The leaves burst into existence, blindingly green to complement the swath of yellow below. All of Off Season is working up to this. It’s construction season before the trees emerge from spring’s scaffolding, ready to shade and glimmer. And this year, when the leaves come out, so will a baby.
(Laughs to herself, uncomfortable.)
This year, I know not to expect the leaves until May ends. I know to smile warmly at fronds of grass emerging from the melt, unaware they will wake frozen the next day. I know the next two months will not be beautiful or vibrant. I know to enjoy the sun for its efforts and forgive the storms making their last ditch efforts at the snowpack.
In past years, I’ve asked in this newsletter how you too can embrace an off season for yourself — one where unrelenting productivity, the demand for new leaves, new branches, and new blooms is forsaken for something more like melting. That has to come first, after all.
There’s this massive mound of snow behind our house created by the plow trying to find somewhere to shove all of it. All winter it sits atop the hill like a child on their tiptoes asking how tall am I now, how tall am I now. And this week, it started to melt. But in its melt, it held its shape because all winter long, the plow has not just been pushing snow, but digging up the ground beneath it and piling it all into a massive conglomerate that is now showing itself to be as much displaced dirt as snow.

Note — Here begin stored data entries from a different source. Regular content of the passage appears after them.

Relaxed crystal structures

Li2FeBO4 (Pc), relaxed in r2SCAN+U:
{"group": "Pn", "cell": {"a": 6.096, "b": 5.055, "c": 4.74, "beta": 89.76}, "sites": [["Li", "2a", 0.127, 0.1876, 0.494], ["Li", "2a", 0.3799, 0.6513, 0.4912], ["Fe", "2a", 0.1332, 0.8233, -0.0039], ["B", "2a", 0.3794, 0.3213, 0.0017], ["O", "2a", 0.1785, 0.1819, 0.9007], ["O", "2a", 0.3731, 0.6013, 0.9061], ["O", "2a", 0.3848, 0.3088, 0.3137], ["O", "2a", 0.5825, 0.1908, 0.8912]]}

Na2FeBO4 (Pc), relaxed in r2SCAN+U:
{"group": "Pn", "cell": {"a": 6.918, "b": 5.131, "c": 5.012, "beta": 89.76}, "sites": [["Na", "2a", 0.127, 0.2057, 0.485], ["Na", "2a", 0.3816, 0.6847, 0.4789], ["Fe", "2a", 0.1312, 0.8049, -0.0011], ["B", "2a", 0.3801, 0.3049, 0.0032], ["O", "2a", 0.2045, 0.1532, 0.9287], ["O", "2a", 0.3445, 0.5854, 0.9389], ["O", "2a", 0.414, 0.2743, 0.2944], ["O", "2a", 0.5578, 0.2189, 0.8605]]}

K2FeGaO4 (Pc), relaxed in r2SCAN+U:
{"group": "Pn", "cell": {"a": 8.068, "b": 5.611, "c": 5.566, "beta": 89.89}, "sites": [["K", "2a", 0.125, 0.2251, 0.49], ["K", "2a", 0.3784, 0.7253, 0.4894], ["Fe", "2a", 0.1269, 0.7934, 0.0103], ["Ga", "2a", 0.3768, 0.2938, 0.0111], ["O", "2a", 0.1922, 0.1111, 0.9502], ["O", "2a", 0.3156, 0.6061, 0.9517], ["O", "2a", 0.4341, 0.266, 0.3319], ["O", "2a", 0.5663, 0.2312, 0.837]]}

Li2FeGaO4 (Pc), relaxed in r2SCAN+U:
{"group": "Pn", "cell": {"a": 6.375, "b": 5.461, "c": 5.024, "beta": 89.99}, "sites": [["Li", "2a", 0.127, 0.1696, 0.494], ["Li", "2a", 0.3788, 0.6663, 0.4938], ["Fe", "2a", 0.1293, 0.8347, -0.003], ["Ga", "2a", 0.3768, 0.3347, -0.002], ["O", "2a", 0.1411, 0.1648, 0.8877], ["O", "2a", 0.369, 0.6564, 0.8882], ["O", "2a", 0.3866, 0.3223, 0.3669], ["O", "2a", 0.615, 0.1781, 0.8733]]}

Rb2FeGaO4 (Pc), relaxed in r2SCAN+U:
{"group": "Pn", "cell": {"a": 8.257, "b": 5.749, "c": 5.693, "beta": 89.93}, "sites": [["Rb", "2a", 0.125, 0.2356, 0.495], ["Rb", "2a", 0.3803, 0.7359, 0.4949], ["Fe", "2a", 0.1274, 0.7809, 0.0084], ["Ga", "2a", 0.3783, 0.2811, 0.0088], ["O", "2a", 0.2083, 0.0822, 0.9526], ["O", "2a", 0.3011, 0.5778, 0.9542], ["O", "2a", 0.4436, 0.2606, 0.3188], ["O", "2a", 0.559, 0.2361, 0.824]]}

Cs2FeScO4 (Pc), relaxed in r2SCAN+U:
{"group": "Pn", "cell": {"a": 8.415, "b": 6.166, "c": 6.195, "beta": 90.06}, "sites": [["Cs", "2a", 0.125, 0.1817, 0.497], ["Cs", "2a", 0.3804, 0.6882, 0.4972], ["Fe", "2a", 0.1294, 0.7935, 0.0042], ["Sc", "2a", 0.3756, 0.2939, 0.0039], ["O", "2a", 0.1994, 0.0832, 0.9801], ["O", "2a", 0.2995, 0.5961, 0.9791], ["O", "2a", 0.4765, 0.2555, 0.2877], ["O", "2a", 0.535, 0.2468, 0.7766]]}

Cs2FeScO4 (C2), relaxed in r2SCAN+U:
{"group": "C2", "cell": {"a": 10.424, "b": 6.028, "c": 10.561, "beta": 109.12}, "sites": [["Cs", "4c", 0.0513, 0, 0.1805], ["Cs", "4c", 0.0728, 0.4959, 0.6969], ["Fe", "4c", 0.1886, 0.5108, 0.0596], ["Sc", "4c", 0.1867, -0.0088, 0.5638], ["O", "2a", 0, 0.5474, 0], ["O", "2b", 0, 0.8727, 0.5], ["O", "4c", 0.1892, 0.2582, 0.457], ["O", "4c", 0.2334, 0.2189, 0.0268], ["O", "4c", 0.2416, 0.0709, 0.7557]]}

Before anything can be done about the dirt, its white glue needs a thorough thaw, a complete melting of the structural ice within it.
It’s like Spring Cleaning. You cannot wipe the countertops until you put away the dishes sitting on them. To consider these the same task is like getting a promotion without the pay raise — it’s not right. April and May’s jobs here are not to be the beginning of spring, but to be the end of winter. To ask more of them is unfair. To ask a ghost town to thrive is to only ask for trouble. So I won’t be.
Instead of asking in these months what I can plant, I will ask what I can thaw. I’ve planted enough. I’ve grown a heart, lungs, fingernails, hair, eyes, skin, bones, and several bra sizes. It’s time to thaw.
I grew up in a small, summer town on the finger lakes in Central NY.
The town started to empty in September, and was closed up by the time the leaves started to fall. I loved the shoulder seasons, but a big part of the enjoyment was knowing the roll-up of the streets and closing of stores was temporary and would start to reverse in May (I’d be busy skiing).
I loved the peace and quiet and absence of people during shoulder season, but was a love knowing the solitude was temporary. I enjoyed the slow down, and still find spells of time alone are needed to clear my head and straighten myself out.
I moved 40 years ago. The town is now 4 seasons. Sure, the change can be seen as positive, but in my mind there has been something lost, too.
End of May is a great time to be born! (I’m a tiny bit biased, being a May 24th baby myself.) there’s always a holiday around your birthday, your birthday ends up, coinciding with things like graduation and getting out of school for the summer. It’s just a great time to be born. You have Jibbs to help you through what clearly must be an uncomfortable. To say the least. Starting to think my mom must’ve been happy that I was born a few weeks early, even if that had a few scary moments. Makes no sense that my sister was her favorite though. My sister made her suffer through extra weeks of pregnancy.